Also, every time I go to lectures, I've noticed that when my nursing classmates are with their circle of friends. Always. I have seen a few nursing students who come in alone but they will end up sitting with their friends in the lecture. I've always sat alone. There's one girl who I like and we are kinda "friends" but whenever she sees me sitting alone, she would say "hey how are you? blah blah blah" and then sit next to me. I would be so happy until HER friends come in and then she moves to a different seat to be with them. This happens to me every single time. Everywhere I go, I see nursing students with their circle of friends and I have no one literally. I'm a HUGE introvert but nonetheless I always make an effort to make new friends or talk to people.

I think it's because of my hearing disability.

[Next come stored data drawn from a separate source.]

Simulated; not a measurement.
{"formula": "Fe3Co4Ge", "space_group": "P4/mmm", "property": "phonon-limited electrical resistivity", "method": {"name": "An attempt at harmonic phonons and their coupling to each spin's electrons by linear response in PBEsol, without spin–orbit coupling, and then at the Boltzmann equation with the spins held as they came out, whose result our own script scales to the converged plasma energies", "program": "dft"}, "notes": ["Magnons and disorder of the spins are left out. They add to the resistivity and mix the two spins' currents, the more so the nearer the ordering temperature is, which isn't calculated here.", "These numbers are for spins that are held in order, which can itself make directions differ. If the real crystal orders only below 300 K, or not at all, then at 300 K its current isn't polarised, and any disordered moments may scatter more than the phonons do.", "It's in PBEsol since we don't run r²SCAN's linear response on magnets.", "The remaining notes are on the crystal's structure and ground state.", "r²SCAN puts the magnetic metals Cr, Fe and Co too low in energy beside many of their compounds, so one that has been made can seem unstable, most of all where that element is among its competing phases.", "r²SCAN can give a metal moments that are too large, or that the real one lacks, and can choose the wrong order."], "caution": "Some of these results are doubtful; see the notes after them.", "structure": {"cell": {"a": 4.029, "c": 5.691}, "sites": [["Fe", "1a", 0, 0, 0], ["Fe", "1b", 0, 0, 0.5], ["Fe", "1c", 0.5, 0.5, 0], ["Co", "4i", 0, 0.5, 0.2458], ["Ge", "1d", 0.5, 0.5, 0.5]], "relaxed_in": "r²SCAN", "starting_structure": "a calculated one from the Alexandria database"}, "values": {"resistivity_300K_microohm_cm": null}, "ground_state": {"method": "r²SCAN", "program": "dft", "energy_above_hull_meV_per_atom": 6, "magnetic_order": "ferromagnetic"}, "notes_on_the_results": {"notes": ["No value is given. Its Fermi surface has features that are too fine for the mesh. There were 2 runs, in which the phonons' mesh, the k-points and the Fermi surface's mesh stood for supercells of the following widths. At 11, 34 and 90 Å, the Fermi surface wasn't well resolved. At 11, 34 and 135 Å, the same happened. No larger mesh was tried, by our limits on a calculation's memory and time.", "The run's numbers follow all the same. They may be far off.", "The DFT code relaxed the crystal again in PBEsol, starting from the ground state's magnetic order, where its volume is 3.5% smaller. The moments within its atoms' spheres are 13% below the ground state's, and its net moment is 14.12 μB per formula unit, against the ground state's 15.78. Linear response gave its harmonic phonons and their coupling to each spin's electrons, on a mesh that stands for a supercell 11 Å wide.", "With the spins held as they came out, the Boltzmann equation gives a perfect crystal 6.71 μΩ cm from phonons at 300 K, as the inverse of its mean conductivity. It is 6.91 in the plane of a and b, and 6.35 along c. The mean free path, weighted by the current, is 21.5 nm.", "Carriers, in PBEsol: those of the majority spin have a plasma energy of 4.91 eV and 0.19 states per eV per atom, with λ = 0.15 and λ_tr = 0.16. Those of the minority have a plasma energy of 2.30 eV and 0.64 states per eV per atom, with λ = 0.77 and λ_tr = 0.81. λ_tr counts each collision by how much it turns the current.", "By Ziman's formula, each spin's conductivity goes as its plasma energy squared over λ_tr. If only phonons scatter, and no collision flips a spin, the current's spin polarisation is then +92%.", "By Drude's formula, the resistivity is scaled from the plasma energies on the Fermi surface's mesh to the converged ones. On half as many points along each axis of that mesh, it differs by up to 2%. For any spin that carries much of the current, the full mesh's density of states is within 3% of the converged one. These numbers are from the run at 11, 34 and 135 Å. At q = (0.5, 0, 0), q = (0.5, 0, 0.5), q = (0.5, 0.5, 0) and q = (0.5, 0.5, 0.5) in the reciprocal axes of the cell that is given, where a distortion would double the primitive cell, the phonons are merely interpolated, so an instability there could be missed."], "on_the_method": {"known_error": "It leaves out magnons and disorder of the spins, and in our tests it gave 0.24 to 0.79 times the measured resistivities of seven magnets that are ordered at 300 K, and Fe's current a polarisation of 21%, against 77% measured in a film (arXiv:2412.20531). Those runs had passed the checks that this one failed."}}, "run_times": {"this_property": ["PBEsol single point, 2 runs (8 atoms, spin-polarised): 7 s (96 k-points) and 36 s (972 k-points) on 4 vCPUs (Intel Xeon).", "PBEsol relaxation (8 atoms, 392 k-points, spin-polarised, 7 steps): 24 s on 4 vCPUs (Intel Xeon).", "PBEsol DFPT electron–phonon coupling with its ground state and Boltzmann resistivity, 2 runs (8 atoms, 486 k-points, 18-point q-mesh, spin-polarised): 36 min (9,216-point fine k- and q-mesh) and 1.7 h (31,104-point fine k- and q-mesh) on 60 vCPUs (Intel Xeon).", "Together these used 140 vCPU-hours."]}}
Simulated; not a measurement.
{"formula": "Mg5CdS6", "space_group": "C2/m", "property": "point defect", "of": {"defect": "interstitial S"}, "method": {"name": "HSE06 supercell at one k-point, with the atoms held where r²SCAN left them after a search in PBEsol, and corrected for its size", "program": "VASP 6.6.1, with our DFT code for the band gap and the permittivities, and pydefect 0.10.1 for the correction", "known_error": "This sort of defect wasn't checked systematically, but donors' levels deeper than 0.1 eV were 0.3 eV from measured ones on average, and anion vacancies' 0.5 eV."}, "notes": ["Charges from +2 to −2 were calculated, in a supercell of 48 atoms whose images lie 9.8 Å apart. There, at one mean-value k-point, away from Γ, VASP relaxed 16 defect structures with PBEsol, and then, with r²SCAN, the best at each charge that the defect held. A relaxation stops, often at its first step in the second functional, once it is predicted to gain under 4 meV more in the first or 8 meV in the second, and that gain is counted. One that runs out of steps may have up to 50 meV left. The size correction (after Kumagai and Oba) uses a static permittivity of 16.6 to 16.9 by axis.", "Each charge's spin was chosen at a k-point that splits degenerate levels, and in PBEsol unless another came close there, so a higher one may be the true one. Only its likeliest places were calculated, so a lower one may have been missed. Only the nearest neighbours are listed, so longer bonds may be left out.", "The remaining notes are on the crystal's structure and ground state.", "The gap in r²SCAN is typically 20 to 30% too narrow, by our tests."], "caution": "Some of these results are doubtful; see the notes after them.", "structure": {"cell": {"a": 6.436, "b": 11.143, "c": 6.434, "beta": 109.52}, "sites": [["Mg", "2a", 0, 0, 0], ["Mg", "4g", 0, 0.3349, 0], ["Mg", "4h", 0, 0.1674, 0.5], ["Cd", "2d", 0, 0.5, 0.5], ["S", "4i", 0.244, 0, 0.7561], ["S", "8j", 0.2448, 0.1704, 0.2466]], "relaxed_in": "r²SCAN", "starting_structure": "a calculated one from the Alexandria database"}, "values": {"host_band_gap_eV": 3.06, "stable_charges": [1, 0], "transition_levels": [{"charges": "+1/0", "above_valence_band_eV": 0.28, "below_conduction_band_eV": 2.79}]}, "ground_state": {"method": "r²SCAN", "program": "our DFT code", "energy_above_hull_meV_per_atom": 26, "magnetic_order": "none"}, "notes_on_the_results": {"notes": ["VASP then ran HSE06 on three of the defect's structures and on the perfect cell, with the atoms held. Those are the states that were stable in r²SCAN or might become so, and the hybrid hasn't tested any other charge. The valence-band top is the perfect cell's highest level, moved by r²SCAN's step from its k-point to the true top, and the gap of 3.1 eV is HSE06's by our DFT code.", "As the Fermi level rises through the gap, the defect's charge goes from +1 to 0. (+1/0) lies 0.28 eV above the valence-band top and 2.79 eV below the conduction-band bottom. No negative state was found to be stable in the gap.", "Counting from the valence-band top, the study from r²SCAN's energies, in the same gap, has (+2/+1) at 0.08 eV; (+1/0) at 0.50 eV.", "At a charge of 0, it has 1 S at 1.99 Å and 2 Mg at 2.42 Å, and one S atom has moved 1.0 Å away from it. At a charge of +1, with one unpaired electron and 55% of the atoms' spin on two S, it has 1 S at 1.97 Å, and one S atom has moved 1.0 Å away from it.", "HSE06 often makes so wide a gap too narrow, by a few tenths of an eV or, in the widest, by over 2 eV, so levels may lie further from one edge or both than is given, and one just inside the true gap may be missed."]}, "run_times": {"this_property": ["Our DFT code, r²SCAN single point (12 atoms, 36 k-points): 10 s on 4 vCPUs (AMD EPYC).", "Our DFT code, HSE06 single point with band energies (12 atoms, 36 k-points, bands at 3 k-points): 44 s on 16 vCPUs (AMD EPYC).", "Our DFT code, r²SCAN single point with band energies (12 atoms, 100 k-points, bands at 4 k-points): 17 s on 4 vCPUs (AMD EPYC).", "Our DFT code, r²SCAN DFPT Γ-point phonons, permittivity and Born charges with their ground state (12 atoms, 80 k-points, further k-points of its own for the field's response): 46 s on 16 vCPUs (AMD EPYC).", "pydefect, finite-size charge corrections, 17 runs: 2 to 3 s each on 4 vCPUs (AMD EPYC), summing to 40 s.", "Its runs, timed or not, include those on the perfect crystal, and the semilocal search for the defect's structures."]}}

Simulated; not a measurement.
{"formula": "SrLa2Pt", "space_group": "R-3m", "property": "orbital make-up of the electronic states", "method": {"name": "r²SCAN, with Löwdin's projections of the states", "program": "our DFT code", "known_error": "In our tests on 61 crystals, our DFT code and VASP agreed within 0.05 eV on a centre and 1 point on a share nine times in ten, but another choice of orbitals often changes a share by 10 to 60% of itself, and typically moves a centre by 0.1 eV, or by 0.3 for an early metal's d and 0.7 for a metal's p."}, "notes": ["Our DFT code projects the states on free atoms' orbitals, made orthogonal by Löwdin's method, and our own script averages over energy, so counts and shares are approximate.", "The values leave out spin–orbit coupling."], "caution": "The crystal's structure or ground state is in some doubt; see the notes after the results.", "values": {"filled_shells": null, "shares_at_the_fermi_level_percent": null}, "structure": {"cell": {"a": 4.266, "c": 31.215}, "sites": [["Sr", "3a", 0, 0, 0], ["La", "6c", 0, 0, 0.2177], ["Pt", "3b", 0, 0, 0.5]], "relaxed_in": "r²SCAN", "starting_structure": "a calculated one from the Alexandria database"}, "ground_state": {"method": "r²SCAN", "program": "our DFT code", "energy_above_hull_meV_per_atom": 87, "magnetic_order": "ferromagnetic", "kind_of_order_is_decided_in_this_method": false}, "notes_on_the_results": {"notes": ["A run for this analysis departs from the ground state's: a moment differs by 0.46 μB. So one of the two isn't converged, or they are in different states. For that reason its figures, which follow, don't count as the crystal's values. Filled states per atom, of the shells that this analysis covers, with their centre, and in brackets their mean energies around the 10% and the 90% mark: La 5d, 2.1 electrons at −2.02 eV (−4.37 to −0.15); La 4f, 0.1 electrons at −2.62 eV (−4.34 to −0.16); Pt 5d, 8.8 electrons at −4.12 eV (−4.53 to −3.78). Energies are from the Fermi level, and states are counted down to −12 eV, or −17 for La 5d. A shell may have gaps between its marks, and a little weight in a distant band can pull either one far out. The d shell of La is wide enough to take in part of its neighbours' states, so its count can be too high. The f shell of La is empty in the free atom, so what is counted in it is mixed in from other states, and depends much on the projection.", "A run for this analysis departs from the ground state's: a moment differs by 0.46 μB. So one of the two isn't converged, or they are in different states. For that reason its figures, which follow, don't count as the crystal's values. States at the Fermi level, per eV and per atom of each element: Sr 4d 1.033, La 5d 1.299, La 4f 0.100 and Pt 5d 0.075. So the states there are 23% Sr 4d, 57% La 5d, 4% La 4f, 2% Pt 5d and 14% in other orbitals. The d shells of Sr and La are wide enough to take in part of their neighbours' states, so their shares can be too high. The f shell of La is empty in the free atom, so its share depends much on the projection. All the states, of both spins, per eV and atom: 1.140 at the Fermi level. Below it they average 1.022 over 0.3 eV and 0.713 over 1.5 eV, and above it 1.892 and 1.857. Within 1.5 eV of the Fermi level, and averaged over about 0.1 eV, that density is highest (2.64) at +0.90 eV, and stays above half of that from +0.03 to +1.18 eV. It is lowest (0.52) at −1.45 eV.", "The remaining notes are on the crystal's structure and ground state.", "The magnetic order is undecided, since a rougher run with opposed spins, which are slight within the atomic spheres, ended near or below parallel spins and wasn't followed up. DFT often gives a metal weak moments that the real one lacks, so this one's may not be real."]}, "run_times": {"this_property": ["Our DFT code, r²SCAN single point with density of states, 8 runs (4 atoms, 18×18×18 k-mesh for the density of states, spin-polarised): from 3.2 min (10×10×10 k-mesh) to 10 min (15×15×15 k-mesh) on 16 vCPUs (Intel Xeon), summing to 47 min.", "Of these, the runs added for the analysis of the shells (methods run: r²SCAN) used 7.0 vCPU-hours.", "Of these, the runs added for the analysis of the Fermi level (methods run: r²SCAN) used 5.6 vCPU-hours.", "A calculation may also rest on runs that weren't added for it."]}}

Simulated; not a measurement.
{"formula": "W3MoTe2Se6", "space_group": "P-6m2", "property": "relaxed structure and formation energy", "method": {"name": "r²SCAN+rVV10", "program": "our DFT code", "known_error": "On layered crystals in our tests, it missed measured formation enthalpies by 0.08 eV per atom and volumes by 1.9% on average. Its competing phases and elements may have used any of our builds. Put on one zero, their energies agreed within 0.13 meV per atom in nine of ten, but about one magnetic run in fifty ended in another state."}, "notes": ["A learned potential took the relaxation's first steps, and DFT finished it. No distortion of lower symmetry was looked for, except any that an order of spins or orbitals brings, so the crystal may be unstable against one.", "The values with spin–orbit coupling rest on a further run, with no atom moved. All the others leave it out. In our tests on six compounds, our DFT code and VASP differed by 0.01 eV per atom on average in the coupling's effect on the formation energy.", "The hull is built from a list of measured and predicted phases of these elements, in the same method. Most of those were relaxed by a learned potential and then loosely by DFT, which in a few left the potential's cell as it was.", "In our tests the cohesive energies of 22 transition metals missed by 0.4 eV per atom on average, and a compound carries its elements' errors in proportion.", "A label such as W1 counts that element's sites, in the structure's order.", "The formation energy is relative to bcc W, bcc Mo, trigonal Te and trigonal Se.", "Without spin–orbit coupling, a narrow gap in r²SCAN+rVV10 of a compound of Sb, Te, Hg or Tl can be too wide as well as too narrow."], "caution": "Some of these results are doubtful; see the notes after them.", "structure": {"cell": {"a": 3.354, "c": 26.874}, "sites": [["W", "1a", 0, 0, 0], ["W", "2h", "1/3", "2/3", 0.2429], ["Mo", "1b", 0, 0, 0.5], ["Te", "2h", "1/3", "2/3", 0.4305], ["Se", "2g", 0, 0, 0.1816], ["Se", "2g", 0, 0, 0.3042], ["Se", "2h", "1/3", "2/3", 0.0613]], "relaxed_in": "r²SCAN+rVV10", "before_relaxation": {"source": "a calculated one from the Alexandria database", "space_group": "P-6m2", "cell": {"a": 3.375, "c": 28.865}, "sites": [["W", "1a", 0, 0, 0], ["W", "2h", "1/3", "2/3", 0.2445], ["Mo", "1b", 0, 0, 0.5], ["Te", "2h", "1/3", "2/3", 0.4348], ["Se", "2g", 0, 0, 0.1869], ["Se", "2g", 0, 0, 0.3021], ["Se", "2h", "1/3", "2/3", 0.0576]]}}, "values": {"formation_energy_eV_per_atom": -0.512, "energy_above_hull_meV_per_atom": 26, "cohesive_energy_eV_per_atom": 4.88, "band_gap_eV": 0.83, "gap_is_direct": false, "least_direct_gap_eV": 1.02, "density_g_per_cm3": 8.73, "volume_Å3_per_atom": 21.82, "magnetic_order": "none", "formation_energy_with_spin_orbit_eV_per_atom": -0.491, "band_gap_with_spin_orbit_eV": 0.8, "least_direct_gap_with_spin_orbit_eV": 0.88, "dimensions_of_bonding": 2, "is_polar": false, "nearest_neighbours_Å": {"W–Se": 2.54, "Mo–Te": 2.69}, "neighbours": {"W1 and W2": "6 Se at 2.54 Å and 6 W at 3.35 Å [WSe₆ trigonal prism]", "Mo": "6 Te at 2.69 Å and 6 Mo at 3.35 Å [MoTe₆ trigonal prism]", "Te": "3 Mo at 2.69 Å", "Se1, Se2 and Se3": "3 W at 2.54 Å"}, "lowest_mixture_of_other_formulas": [{"formula": "WSe2", "space_group": "P6_3/mmc", "share_of_atoms": 0.75, "formation_energy_eV_per_atom": -0.614, "structure_is_from": "the Materials Project"}, {"formula": "MoTe2", "space_group": "P6_3/mmc", "share_of_atoms": 0.25, "formation_energy_eV_per_atom": -0.306, "structure_is_from": "the Materials Project"}], "energy_above_that_mixture_meV_per_atom": 26}, "notes_on_the_results": {"notes": ["Through its 6 Se, each W shares edges with 6 W. Through its 6 Te, Mo shares edges with 6 Mo.", "The strongest bonds, judged by their lengths, form layers, and the shortest contact between those is Se–Se at 3.77 Å.", "Learned potentials relaxed some other structures of this formula and put them higher, and DFT didn't calculate them, so one may still be lower.", "No moments survive from a start with parallel spins.", "The band gap is indirect, from M to a point near k = (0.19, 0.19, 0). The least direct gap lies at K. Here k is in the reciprocal axes of the conventional cell."]}, "run_times": {"relaxation_and_ground_state": ["The learned potential PET-MAD, first guess at the structure, which DFT may not use (12 atoms): 12 s on 4 vCPUs (AMD EPYC).", "Our DFT code, r²SCAN+rVV10 single point, 2 runs (12 atoms): 13 s (64 k-points) and 24 s (49 k-points, spin-polarised) on 4 vCPUs (AMD EPYC).", "Our DFT code, r²SCAN+rVV10 relaxation, 2 runs (12 atoms, 49 k-points): 18 s (2 steps) and 30 s (7 steps) on 4 vCPUs (AMD EPYC).", "Our DFT code, r²SCAN+rVV10 relaxation (12 atoms, 242 k-points, 2 steps): 11 s on 16 vCPUs (AMD EPYC).", "Our DFT code, r²SCAN+rVV10 single point with band energies (12 atoms, 162 k-points, bands at 66 k-points): 18 s on 16 vCPUs (AMD EPYC).", "Our DFT code, r²SCAN+rVV10 single point with band energies (12 atoms, 162 k-points, bands at 24 k-points): 30 s on 4 vCPUs (AMD EPYC).", "Our DFT code, r²SCAN+rVV10+SOC single point with band energies (12 atoms, 64 k-points, bands at 9 k-points): 22 s on 16 vCPUs (AMD EPYC).", "Together these used 22 vCPU-minutes."]}}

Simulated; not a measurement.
{"formula": "LaScPt2Sn2", "space_group": "P-3m1", "property": "orbital make-up of the electronic states", "method": {"name": "r²SCAN, with Löwdin's projections of the states", "program": "our DFT code", "known_error": "In our tests on 61 crystals, our DFT code and VASP agreed within 0.05 eV on a centre and 1 point on a share nine times in ten, but another choice of orbitals often changes a share by 10 to 60% of itself, and typically moves a centre by 0.1 eV, or by 0.3 for an early metal's d and 0.7 for a metal's p."}, "notes": ["Our DFT code projects the states on free atoms' orbitals, made orthogonal by Löwdin's method, and our own script averages over energy, so counts and shares are approximate.", "A shell's centre is the mean energy of the middle 80% of its filled states, over all its element's atoms, and its marks are the means around their 10% and 90% points. Its count includes its share of the bonds, so a formally empty shell has one too.", "Energies are from the Fermi level, and states are counted down to −12 eV, or −17 for La 5d, Sc 3d, Sn 5s and Sn 5p. A shell may have gaps between its marks, so its centre is a mean and needn't be a level. Weight in a distant band can pull a mark far out, and the centre too.", "Densities of states are of both spins, and are converged to about 5%, except beside narrow peaks and in dips. Those at the Fermi level are averaged over about 0.1 eV, so beside a steep edge they take in its tail.", "The rest of the states lies in shells that aren't named, such as most elements' outer s, or in no orbital, as between the atoms. Most metals' empty p shells aren't projected on, so their neighbours' counts and shares take in part of that weight.", "The d shells of La and Sc are wide enough to take in part of the neighbours' states, so their weight in the filled states and at the Fermi level can be too high.", "The f shell of La is empty in the free atom, so its count is mixed in from other states, and its weight in the filled states and at the Fermi level depends much on the projection.", "These states are calculated without spin–orbit coupling, which would split Pt 5d and Sn 5p."], "values": {"filled_shells": {"La 5d": {"electrons_per_atom": 2.0, "centre_eV": -2.35, "lower_mark_eV": -6.5, "upper_mark_eV": -0.3}, "La 4f": {"electrons_per_atom": 0.2, "centre_eV": -1.65, "lower_mark_eV": -4.4, "upper_mark_eV": -0.3}, "Sc 3d": {"electrons_per_atom": 1.8, "centre_eV": -2.44, "lower_mark_eV": -6.3, "upper_mark_eV": -0.4}, "Pt 5d": {"electrons_per_atom": 9.0, "centre_eV": -3.49, "lower_mark_eV": -4.8, "upper_mark_eV": -2.1}, "Sn 5s": {"electrons_per_atom": 1.4, "centre_eV": -7.99, "lower_mark_eV": -9.4, "upper_mark_eV": -3.1}, "Sn 5p": {"electrons_per_atom": 3.0, "centre_eV": -2.99, "lower_mark_eV": -5.5, "upper_mark_eV": -0.6}}, "states_at_the_fermi_level_per_eV_per_atom": 0.31, "mean_states_per_eV_per_atom_in_ranges_from_the_fermi_level": {"−1.5 to 0 eV": 0.57, "−0.3 to 0 eV": 0.4, "0 to 0.3 eV": 0.31, "0 to 1.5 eV": 0.52}, "shares_at_the_fermi_level_percent": {"La 5d": 28, "Sn 5p": 27, "Pt 5d": 18, "Sc 3d": 17, "La 4f": 3, "Sn 5s": 1, "the rest": 6}, "states_at_the_fermi_level_per_eV_per_atom_of_its_element": {"La 5d": 0.52, "La 4f": 0.061, "Sc 3d": 0.32, "Pt 5d": 0.17, "Sn 5s": 0.009, "Sn 5p": 0.26}}, "structure": {"cell": {"a": 4.609, "c": 7.323}, "sites": [["La", "1a", 0, 0, 0], ["Sc", "1b", 0, 0, 0.5], ["Pt", "2d", "1/3", "2/3", 0.3107], ["Sn", "2d", "1/3", "2/3", 0.7093]], "relaxed_in": "r²SCAN", "starting_structure": "a guess, made by putting other elements into a known structure and scaling its cell"}, "ground_state": {"method": "r²SCAN", "program": "our DFT code", "energy_above_hull_meV_per_atom": 20, "magnetic_order": "none"}, "notes_on_the_results": {"notes": ["Within 1.5 eV of the Fermi level the density of states, per eV and atom and averaged over about 0.1 eV, is highest (0.91) at +0.95 eV. It stays above half of that from +0.48 to +1.28 eV. Within 1.5 eV of the Fermi level it is lowest (0.31) at +0.10 eV."]}, "run_times": {"this_property": ["Our DFT code, r²SCAN single point with density of states (6 atoms, 405 k-points, 2,601-point k-mesh for the density of states): 14 s on 16 vCPUs (AMD EPYC)."]}}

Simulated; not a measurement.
{"formula": "Cs2AsH", "space_group": "Cmcm", "property": "refractive index and optical absorption", "method": {"name": "r²SCAN+rVV10 by independent particles, moved to HSE06's gap, without excitons, local fields, phonons or spin–orbit coupling", "program": "dft", "known_error": "In our tests on 54 crystals with direct gaps over 1.2 eV, it missed the refractive index measured below the gap by 3% on average, while Abbe numbers were about a quarter too high, and absorption near the edge was often only half the measured."}, "notes": ["The onsets share the error of HSE06's gap. In our tests on 150 semiconductors to which it gave 1 to 4 eV, HSE06 missed the measured gap by 0.3 eV on average, and was up to about 1 eV too narrow in ionic ones."], "caution": "Some of these results are doubtful; see the notes after them.", "values": {"refractive_index_at_long_wavelengths": 2.02, "electronic_permittivity": 4.08, "refractive_index_at_589_nm": 2.37, "refractive_index_at_589_nm_by_polarisation": {"along a": 2.49, "along b": 2.11, "along c": 2.5}, "birefringence_at_long_wavelengths": 0.134, "birefringence_at_589_nm": 0.388, "abbe_number": null, "onset_of_direct_absorption_at_1_per_μm_eV": 2.2, "onset_above_band_gap_eV": 0.58, "onset_of_direct_absorption_at_10_per_μm_eV": 2.52, "direct_absorption_at_589_nm_per_μm": 0.23, "efficiency_of_an_ideal_solar_cell_0.5_μm_thick_by_direct_absorption_percent": 13.5}, "structure": {"cell": {"a": 8.806, "b": 8.258, "c": 8.81}, "sites": [["Cs", "8e", 0.2476, 0, 0], ["As", "4c", 0, 0.2525, 0.25], ["H", "4c", 0, 0.4393, 0.25]], "relaxed_in": "r²SCAN+rVV10", "starting_structure": "a guess, made by putting other elements into another crystal's structure, and relaxing or resizing it with learned potentials"}, "ground_state": {"method": "r²SCAN+rVV10", "program": "dft", "energy_above_hull_meV_per_atom": 0, "magnetic_order": "none"}, "notes_on_the_results": {"notes": ["Every transition is moved up by 0.53 eV, which makes the least direct gap 1.65 eV, as in HSE06. The band gap in HSE06 is 1.62 eV, and without phonons nothing is absorbed between the two.", "The transition across r²SCAN+rVV10's least direct gap, at Γ, is forbidden or nearly so: its Kane energy 2|p|²/m is under 0.01 eV. The first transition at that point whose mean Kane energy is 1 eV or more lies 0.56 eV higher.", "Direct absorption that is under 1 per μm, but can still matter in a thick piece, begins at the least direct gap of 1.65 eV.", "The polarisations' onsets lie close together: their spread, from where one reaches 1 per μm to where all do, is 0.06 eV.", "Up to 9 eV, the mean ε₂, smoothed by 0.1 eV, has peaks of 4.7 at 3.0 eV, 4.6 at 4.4 eV and 4.4 at 6.3 eV.", "Light of 589 nm lies above the direct gap, so the index there is the real part of a complex one, which we haven't tested and which can change fast with the wavelength. The mean index rises by 0.2397 from 656 to 486 nm, for an Abbe number of 5.7, which doesn't count, since the crystal absorbs at or near those wavelengths.", "Sunlight (AM1.5G) offers 24.8 mA/cm² above the band gap of 1.62 eV, of which a film 500 nm thick on a mirror, with no reflection at its front, absorbs 11.3. With only the radiative loss of a perfect absorber with that gap, a film's efficiency would be 13.5%.", "The remaining notes are on the crystal's structure and ground state.", "At its size, the gap in r²SCAN+rVV10 is typically 20 to 40% too narrow, by our tests, and can be under half the real one."]}, "run_times": {"this_property": ["HSE06 single point with band energies (8 atoms, 63 k-points, bands at 7 k-points): 19 s on 16 vCPUs (Intel Xeon).", "r²SCAN+rVV10 single point with independent-particle optics (8 atoms, 72 k-points, 36-point k-mesh for the optics, 88 bands, k·p interpolation between the k-points): 54 s on 4 vCPUs (Intel Xeon).", "r²SCAN+rVV10 single point with independent-particle optics (8 atoms, 72 k-points, 1 k-point for the optics, 15 empty bands): 15 s on 4 vCPUs (AMD EPYC).", "Together these used 9.7 vCPU-minutes."]}}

How about getting active in school activities? I mean, you can always join school clubs and organizations. And score high in your exams, I am sure they'll be asking your name afterwards. Have fun.

Specializes in LTC Rehab Med/Surg.

I've found that people are uncomfortable with those who are disabled.

I think it's the awkward factor. We're presented with a person/situation that's unfamiliar, and we're afraid we'll say or do the wrong thing. It's just easier to avoid the person/situation.

Being a nurse has cured me of a lot of those fears. Awkward situations seem never ending in the nursing field. I also have a disabled daughter, and watch the way people interact with her. I can always tell the ones who have experience with people who are different. Nurses almost always act naturally and friendly with her.

As far as the friend thing goes, I simply can't relate. I have co-workers, acquaintances, and family. I have sisters and brothers who are my best friends. It feels like a high school thing to acquire "friends" like trophies. Also high schoolish to feel less because you have no "friends".

Wow, such wise words from all of you! Thank you so much. You're right - nursing school is hard and the first we need to focus on is studies. I am lucky that I have one friend but sometimes I would feel lonely whenever I see someone in my nursing classes going up to a person to start a conversation easily. I can't do that. I cannot just go up to the person easily and start a conversation because I'm a huge introvert.

I hope that when the right time comes, I'll have plenty of friends.